A client completes deposit procedure at NamAbank.
This move is considered as a proper deed in the current situation.
On Oct. 29, most of transaction sites at banks completed software installment of applying mobilized interest rate of 5.5% per year instead of 6.5% per year as the previous years. Le Ngoc Hieu, director of NamAbank’s Binh Duong branch said that NamAbank applied the new VND mobilizing policy 2 weeks ago. However, on Oct. 28, the entire system of NamAbank still well obeyed the State Bank’s instructions and policies and set up a synchronous database programming system, so the bank’s database is very accurate right at the stipulated time.
Similarly, Vietcombank Binh Duong adjusted mobilizing interest rates 2 weeks ago. On Oct. 29, this banks continued to decline lending interest rates from 9.5% per year to 9.3% per year for commercial field, from 9.3% per year to 9% per year for production and export.
Under implementation of declining mobilizing and lending interest rates on the BIDV’s headquarters, BIDV Binh Duong also announced deposit rate sheet for clients. Despite decrease on deposit interest rates, clients still choose deposit at banks. Nguyen Thi Thu Lieu, the client implementing transaction at BIDV Binh Duong said “deposit rates in the current time decline strongly. However, I still choose to deposit at banks”.
Talking about launching decrease on interest rates, Nguyen Thi Thu Ha, vice head of BIDV Binh Duong’s individual transaction office said that deposits at banks are not attractive compared with profits from other investment channels but obviously this is the safest choice for many people.

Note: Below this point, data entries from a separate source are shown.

Relaxed structures from a DFT study of CH3CO adsorbed on Rh(111) precovered with 6.0 CH3C per nm²

They can include metastable forms and reference structures, such as a clean host or a free molecule. Learned potentials proposed many of the starting structures, and made any amorphous part.

A slab (C14H21ORh64), relaxed in rev-vdW-DF2 with the first 32 atoms held:
100
Lattice="10.7803 0 0 -5.3901 9.336 0 0 0 22.5" pbc="T T F"
Rh 0 1.556 6
Rh 2.695 1.556 6
Rh 5.39 1.556 6
Rh 8.085 1.556 6
Rh -1.347 3.89 6
Rh 1.347 3.89 6
Rh 4.043 3.89 6
Rh 6.738 3.89 6
Rh -2.695 6.224 6
Rh 0 6.224 6
Rh 2.695 6.224 6
Rh 5.39 6.224 6
Rh -4.043 8.558 6
Rh -1.348 8.558 6
Rh 1.348 8.558 6
Rh 4.043 8.558 6
Rh 1.347 0.778 8.2
Rh 4.043 0.778 8.2
Rh 6.738 0.778 8.2
Rh 9.433 0.778 8.2
Rh 0 3.112 8.2
Rh 2.695 3.112 8.2
Rh 5.39 3.112 8.2
Rh 8.085 3.112 8.2
Rh -1.347 5.446 8.2
Rh 1.347 5.446 8.2
Rh 4.043 5.446 8.2
Rh 6.738 5.446 8.2
Rh -2.695 7.78 8.2
Rh 0 7.78 8.2
Rh 2.695 7.78 8.2
Rh 5.39 7.78 8.2
Rh 5.38 0.015 10.347
Rh 0.013 0.002 10.351
Rh 2.693 0.004 10.373
Rh -1.334 2.328 10.394
Rh 1.346 2.337 10.384
Rh 4.04 2.333 10.382
Rh 6.738 2.336 10.37
Rh -2.699 4.674 10.39
Rh -0.003 4.683 10.353
Rh 2.697 4.668 10.387
Rh 5.385 4.684 10.36
Rh -4.032 7.003 10.366
Rh -1.349 6.998 10.351
Rh 1.352 6.996 10.377
Rh 4.037 6.994 10.361
Rh 2.69 9.33 10.357
Rh -2.714 6.312 12.527
Rh -0.029 1.488 12.593
Rh 5.383 1.51 12.63
Rh 2.68 1.608 12.619
Rh 8.087 1.615 12.607
Rh -0.044 6.189 12.6
Rh 5.407 6.206 12.621
Rh 2.677 6.297 12.645
Rh -1.374 8.53 12.613
Rh 4 8.572 12.588
Rh -1.373 3.891 12.714
Rh 1.349 3.905 12.712
Rh 4.029 3.889 12.711
Rh 6.733 3.884 12.729
Rh -4.077 8.577 12.678
Rh 1.336 8.556 12.692
C -0.021 4.742 13.928
C 5.387 4.741 13.937
C 2.739 7.816 13.913
C -0.087 9.328 13.881
C 8.082 3.046 13.963
C 2.681 3.075 13.958
C -4.43 9.195 14.493
O 0.258 0.892 14.676
C 8.118 2.834 15.434
C 2.663 2.962 15.44
C -0.036 4.934 15.403
C 5.414 4.861 15.42
C 2.878 7.868 15.395
C -0.208 9.304 15.367
H -3.118 7.771 15.453
H 4.246 0.453 15.687
H 9.008 2.243 15.711
H 6.306 5.422 15.745
H -0.931 5.506 15.706
H 0.857 5.496 15.728
H 3.794 7.346 15.716
H -0.22 8.265 15.739
C -3.921 8.471 15.715
H 2.946 8.913 15.742
H 6.028 0.491 15.847
H 7.22 2.286 15.767
H 1.774 2.4 15.771
H 3.565 2.442 15.803
H 4.518 5.387 15.79
H 5.442 3.868 15.898
H -0.044 3.969 15.936
H 2.638 3.959 15.912
H 2.018 7.393 15.898
H 8.151 3.791 15.982
H 6.02 7.904 16.151
H -3.576 9.199 16.468

A slab (C14H21ORh64), relaxed in rev-vdW-DF2 with the first 32 atoms held:
100
Lattice="10.7803 0 0 -5.3901 9.336 0 0 0 22.5" pbc="T T F"
Rh 0 1.556 6
Rh 2.695 1.556 6
Rh 5.39 1.556 6
Rh 8.085 1.556 6
Rh -1.347 3.89 6
Rh 1.347 3.89 6
Rh 4.043 3.89 6
Rh 6.738 3.89 6
Rh -2.695 6.224 6
Rh 0 6.224 6
Rh 2.695 6.224 6
Rh 5.39 6.224 6
Rh -4.043 8.558 6
Rh -1.348 8.558 6
Rh 1.348 8.558 6
Rh 4.043 8.558 6
Rh 1.347 0.778 8.2
Rh 4.043 0.778 8.2
Rh 6.738 0.778 8.2
Rh 9.433 0.778 8.2
Rh 0 3.112 8.2
Rh 2.695 3.112 8.2
Rh 5.39 3.112 8.2
Rh 8.085 3.112 8.2
Rh -1.347 5.446 8.2
Rh 1.347 5.446 8.2
Rh 4.043 5.446 8.2
Rh 6.738 5.446 8.2
Rh -2.695 7.78 8.2
Rh 0 7.78 8.2
Rh 2.695 7.78 8.2
Rh 5.39 7.78 8.2
Rh 2.695 0.005 10.35
Rh 1.35 6.99 10.337
Rh 0.003 0.003 10.373
Rh 5.389 0.008 10.367
Rh 8.074 0.009 10.368
Rh -1.344 2.346 10.36
Rh 1.345 2.329 10.355
Rh 4.034 2.329 10.386
Rh 6.731 2.341 10.395
Rh 0 4.655 10.38
Rh 2.705 4.66 10.365
Rh 5.383 4.659 10.359
Rh 8.079 4.657 10.362
Rh -4.035 6.99 10.405
Rh -1.356 7.007 10.36
Rh 4.043 7.008 10.372
Rh -2.643 6.225 12.546
Rh 5.419 1.532 12.642
Rh 8.079 1.508 12.646
Rh -0.066 1.589 12.635
Rh -1.406 3.907 12.621
Rh 1.353 3.903 12.588
Rh 4.063 3.892 12.594
Rh -0.019 6.23 12.589
Rh 2.652 6.218 12.606
Rh -1.392 8.567 12.575
Rh 4.091 8.565 12.635
Rh 2.674 1.55 12.734
Rh 5.356 6.232 12.726
Rh -4.067 8.531 12.716
Rh 1.346 8.549 12.686
Rh 6.757 3.912 12.795
C 6.722 0.771 13.927
C 1.241 2.439 13.866
C 5.288 4.628 13.943
C 1.317 6.914 13.872
C -2.629 9.244 13.922
C 5.323 7.805 13.966
C -2.5 4.396 14.319
O -2.547 5.671 14.557
H 8.738 2.515 15.302
C 6.668 0.763 15.415
C 1.175 2.587 15.352
C 5.087 4.55 15.416
C 1.252 6.735 15.351
C 5.189 7.885 15.445
C -2.441 9.09 15.39
H 0.602 3.49 15.613
C 8.491 3.551 15.557
H 1.4 5.673 15.61
H -2.236 8.032 15.63
H 3.797 0.37 15.734
H 5.065 3.497 15.746
H 4.124 5.011 15.696
H 0.268 7.047 15.743
H 5.897 0.059 15.765
H 7.635 0.447 15.846
H 0.672 1.727 15.827
H 6.426 1.759 15.815
H 2.187 2.68 15.78
H 4.265 7.385 15.777
H 5.142 8.938 15.773
H 2.031 7.327 15.86
H 6.043 7.399 15.947
H 2.06 0.065 15.958
H 5.893 5.074 15.958
H -1.464 4 16.136
H 7.593 3.575 16.195

A slab (C14H21ORh64), relaxed in rev-vdW-DF2 with the first 32 atoms held:
100
Lattice="10.7803 0 0 -5.3901 9.336 0 0 0 22.5" pbc="T T F"
Rh 0 1.556 6
Rh 2.695 1.556 6
Rh 5.39 1.556 6
Rh 8.085 1.556 6
Rh -1.347 3.89 6
Rh 1.347 3.89 6
Rh 4.043 3.89 6
Rh 6.738 3.89 6
Rh -2.695 6.224 6
Rh 0 6.224 6
Rh 2.695 6.224 6
Rh 5.39 6.224 6
Rh -4.043 8.558 6
Rh -1.348 8.558 6
Rh 1.348 8.558 6
Rh 4.043 8.558 6
Rh 1.347 0.778 8.2
Rh 4.043 0.778 8.2
Rh 6.738 0.778 8.2
Rh 9.433 0.778 8.2
Rh 0 3.112 8.2
Rh 2.695 3.112 8.2
Rh 5.39 3.112 8.2
Rh 8.085 3.112 8.2
Rh -1.347 5.446 8.2
Rh 1.347 5.446 8.2
Rh 4.043 5.446 8.2
Rh 6.738 5.446 8.2
Rh -2.695 7.78 8.2
Rh 0 7.78 8.2
Rh 2.695 7.78 8.2
Rh 5.39 7.78 8.2
Rh 5.393 0.001 10.341
Rh 4.049 2.338 10.347
Rh -1.36 7.007 10.345
Rh 2.697 9.327 10.348
Rh 1.346 2.321 10.361
Rh 9.419 2.338 10.351
Rh 6.729 2.356 10.425
Rh 0.011 4.675 10.352
Rh 2.693 4.666 10.363
Rh 5.388 4.672 10.384
Rh 8.084 4.667 10.393
Rh 1.356 7.002 10.384
Rh 4.047 7.001 10.375
Rh 6.734 6.997 10.366
Rh -2.7 9.327 10.387
Rh 5.388 9.333 10.369
Rh 5.327 1.53 12.589
Rh 0.056 1.577 12.62
Rh -1.351 3.823 12.597
Rh 1.285 3.936 12.609
Rh 4.035 3.873 12.616
Rh 5.381 6.226 12.646
Rh -2.702 6.259 12.594
Rh -1.312 8.537 12.615
Rh 4.016 8.536 12.627
Rh 1.332 8.602 12.595
Rh 2.676 1.55 12.696
Rh 8.084 1.556 12.681
Rh -0.009 6.217 12.704
Rh 2.674 6.194 12.657
Rh -4.077 8.585 12.652
Rh 6.757 3.917 12.853
C 1.291 0.775 13.928
C 4.082 2.349 13.881
C 8.229 3.066 13.945
C 1.361 5.41 13.923
C -1.414 7.032 13.882
C 2.663 9.275 13.873
C 5.596 5.811 14.534
O 6.208 4.754 14.822
C 1.179 0.824 15.413
C 4.216 2.334 15.365
C 8.406 3.125 15.421
C 1.395 5.278 15.408
C -1.524 7.124 15.366
H 4.9 7.672 15.352
C 2.528 9.169 15.355
H 7.015 0.368 15.696
H 4.287 1.295 15.732
H -1.456 2.582 15.702
H 5.118 2.885 15.676
H 2.318 4.766 15.73
C 5.095 6.648 15.682
H -2.479 7.596 15.651
H 2.441 8.114 15.659
H 0.242 0.353 15.753
H 1.181 1.87 15.767
H -2.288 4.167 15.765
H 0.534 4.687 15.765
H -1.485 6.125 15.832
H -0.698 7.728 15.782
H 2.019 0.299 15.899
H 8.788 0.269 15.877
H 3.344 2.806 15.85
H 1.357 6.264 15.902
H 7.552 2.672 15.952
H 4.148 6.208 16.036
H 5.821 6.622 16.511

A slab (C14H21ORh64), relaxed in rev-vdW-DF2 with the first 32 atoms held:
100
Lattice="10.7803 0 0 -5.3901 9.336 0 0 0 22.5" pbc="T T F"
Rh 0 1.556 6
Rh 2.695 1.556 6
Rh 5.39 1.556 6
Rh 8.085 1.556 6
Rh -1.347 3.89 6
Rh 1.347 3.89 6
Rh 4.043 3.89 6
Rh 6.738 3.89 6
Rh -2.695 6.224 6
Rh 0 6.224 6
Rh 2.695 6.224 6
Rh 5.39 6.224 6
Rh -4.043 8.558 6
Rh -1.348 8.558 6
Rh 1.348 8.558 6
Rh 4.043 8.558 6
Rh 1.347 0.778 8.2
Rh 4.043 0.778 8.2
Rh 6.738 0.778 8.2
Rh 9.433 0.778 8.2
Rh 0 3.112 8.2
Rh 2.695 3.112 8.2
Rh 5.39 3.112 8.2
Rh 8.085 3.112 8.2
Rh -1.347 5.446 8.2
Rh 1.347 5.446 8.2
Rh 4.043 5.446 8.2
Rh 6.738 5.446 8.2
Rh -2.695 7.78 8.2
Rh 0 7.78 8.2
Rh 2.695 7.78 8.2
Rh 5.39 7.78 8.2
Rh -1.332 2.347 10.349
Rh 1.352 6.993 10.343
Rh -2.686 9.33 10.346
Rh -0.001 0.005 10.37
Rh 5.387 0.009 10.373
Rh 8.072 0.009 10.362
Rh 1.349 2.337 10.377
Rh 4.037 2.34 10.391
Rh 6.726 2.334 10.366
Rh -0.008 4.677 10.367
Rh 2.69 4.671 10.387
Rh 5.395 4.665 10.353
Rh 8.081 4.668 10.37
Rh -4.031 6.99 10.425
Rh -1.354 7.005 10.361
Rh 4.039 7.005 10.373
Rh -0.094 1.603 12.534
Rh 8.097 1.527 12.621
Rh 6.688 3.916 12.592
Rh -2.635 6.194 12.598
Rh -0.009 6.239 12.572
Rh 2.641 6.259 12.621
Rh -1.414 8.576 12.57
Rh 4.09 8.566 12.637
Rh 5.443 1.518 12.651
Rh 2.684 1.563 12.719
Rh 1.347 3.846 12.653
Rh -1.371 3.9 12.688
Rh 4.011 3.884 12.704
Rh 5.358 6.242 12.713
Rh -4.072 8.566 12.715
Rh 1.337 8.572 12.694
C 6.787 0.823 13.925
C 5.417 4.642 13.921
C 1.296 6.953 13.877
C -2.647 9.284 13.926
C 2.637 3.123 13.966
C 5.333 7.814 13.966
C -1.718 4.513 14.502
O -2.272 5.632 14.684
C 6.875 0.908 15.411
C 2.531 3.147 15.45
C 5.525 4.589 15.403
C 1.187 6.848 15.36
C 5.188 7.915 15.443
C -2.464 9.139 15.395
H -1.15 2.664 15.464
H 3.855 0.304 15.717
H 6.925 1.959 15.737
C -1.334 3.713 15.723
H 6.452 5.083 15.738
H 1.195 5.792 15.674
H 0.242 7.298 15.713
H -2.395 8.071 15.665
H 7.783 0.397 15.775
H 1.602 2.651 15.778
H 5.534 3.544 15.756
H 2.525 4.181 15.831
H 4.258 7.422 15.774
H 5.146 8.973 15.754
H 6.002 0.436 15.895
H 3.381 2.622 15.919
H 4.669 5.097 15.879
H 2.024 7.364 15.862
H 2.089 0.252 15.956
H 6.033 7.434 15.964
H -0.407 4.146 16.135
H -2.12 3.797 16.493

A slab (C14H21ORh64), relaxed in rev-vdW-DF2 with the first 32 atoms held:
100
Lattice="10.7803 0 0 -5.3901 9.336 0 0 0 22.5" pbc="T T F"
Rh 0 1.556 6
Rh 2.695 1.556 6
Rh 5.39 1.556 6
Rh 8.085 1.556 6
Rh -1.347 3.89 6
Rh 1.347 3.89 6
Rh 4.043 3.89 6
Rh 6.738 3.89 6
Rh -2.695 6.224 6
Rh 0 6.224 6
Rh 2.695 6.224 6
Rh 5.39 6.224 6
Rh -4.043 8.558 6
Rh -1.348 8.558 6
Rh 1.348 8.558 6
Rh 4.043 8.558 6
Rh 1.347 0.778 8.2
Rh 4.043 0.778 8.2
Rh 6.738 0.778 8.2
Rh 9.433 0.778 8.2
Rh 0 3.112 8.2
Rh 2.695 3.112 8.2
Rh 5.39 3.112 8.2
Rh 8.085 3.112 8.2
Rh -1.347 5.446 8.2
Rh 1.347 5.446 8.2
Rh 4.043 5.446 8.2
Rh 6.738 5.446 8.2
Rh -2.695 7.78 8.2
Rh 0 7.78 8.2
Rh 2.695 7.78 8.2
Rh 5.39 7.78 8.2
Rh 10.773 0.001 10.344
Rh 1.348 2.331 10.341
Rh 4.034 2.329 10.349
Rh 6.731 2.336 10.347
Rh 9.43 2.335 10.381
Rh 0.007 4.665 10.355
Rh 2.683 4.669 10.391
Rh 5.387 4.671 10.37
Rh 8.084 4.663 10.367
Rh -4.022 6.999 10.394
Rh -1.347 6.981 10.432
Rh 1.338 6.998 10.36
Rh 4.052 6.992 10.372
Rh -2.688 9.333 10.378
Rh -0.012 9.325 10.356
Rh 2.698 9.333 10.352
Rh 8.031 1.53 12.509
Rh 5.39 1.546 12.604
Rh 0.012 1.551 12.602
Rh 2.698 1.609 12.613
Rh 1.282 3.847 12.578
Rh 6.788 3.868 12.583
Rh 5.342 6.179 12.612
Rh -1.381 8.551 12.617
Rh 1.343 8.585 12.584
Rh 4.04 8.586 12.614
Rh -1.389 3.86 12.713
Rh 4.037 3.908 12.705
Rh 2.714 6.25 12.744
Rh -4.055 8.57 12.698
Rh 0.039 6.205 12.786
Rh -2.748 6.252 12.802
C 10.708 0.051 13.879
C 4.056 2.277 13.879
C 0.041 4.532 13.924
C 1.378 7.171 13.94
C -2.667 7.909 13.95
C 4.099 5.47 13.964
C 7.925 4.022 14.283
O -2.899 5.247 14.699
H 7.769 1.954 14.953
C 10.607 0.152 15.364
C 4.037 2.147 15.364
C 7.828 2.972 15.374
C 0.199 4.351 15.393
C 4.279 5.555 15.438
C 1.407 7.494 15.398
C -2.601 7.913 15.434
H 2.251 8.171 15.614
H 9.651 0.615 15.656
H 4.254 1.108 15.663
H 0.049 3.292 15.658
H 1.218 4.628 15.709
H 5.279 5.184 15.726
H 0.477 8.01 15.692
H 0.648 0.769 15.771
H 3.052 2.434 15.773
H 4.8 2.794 15.826
H 4.195 6.601 15.777
H -1.674 7.431 15.785
H 5.279 8.493 15.836
H -2.633 8.946 15.813
H -3.446 7.353 15.866
H 6.919 3.159 15.97
H -0.527 4.964 15.956
H 3.517 4.963 15.976
H 1.519 6.6 16.031
H 8.694 3.041 16.05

According to the partial statistics, as of 10 a.m of Oct. 29, BIDV Binh Duong attracted tens of clients, increasing mobilizing capital of over VND10bil from individual clients. “This is a good signal for banking sector in the coming time”, Nguyen Thi Thu Ha shared.
After many adjustments of mobilizing interest rates, the State Bank continued to require commercial banks to decrease short-term lending rates in VND from 8% per year to 7% per year for some key economic sectors. Aside from plunging interest rates of short-term loans, commercial banks such as Agribank, Vietcombank, VietinBank, BIDV cut interest rates of middle and long-term loans at 10% per year for 5 prioritized fields.
These new signals show a positive move on currency market and bring joy for many clients. Nguyen Thoi Hoa Binh, director of Don Tay Co.Ltd in Tan Uyen town said that increase of a series of input costs made enterprises’ competition plunge. Therefore, cutting of lending interest rates will help solve difficulties, facilitating businesses’ production and business.
Based on the common idea from some local commercial banks, adjustment of mobilizing interest rates will affect on depositors’ psychology and perhaps, some clients will seek out a new business way in the coming days. However, this figure will not impact much on capital source of banks because the total mobilized capital of local banks reached nearly VND94,000bil as of Sept. 30 while the total outstanding loan of more than VND72tril.
Therefore, cutting of lending interest rates both impacts on capital borrowers and positively on economy. This cutting of interest rates is to push up production and business, stimulate credit growth and economic development in this current context, said Le Ngoc Hieu, director of NamAbank’s Binh Duong branch.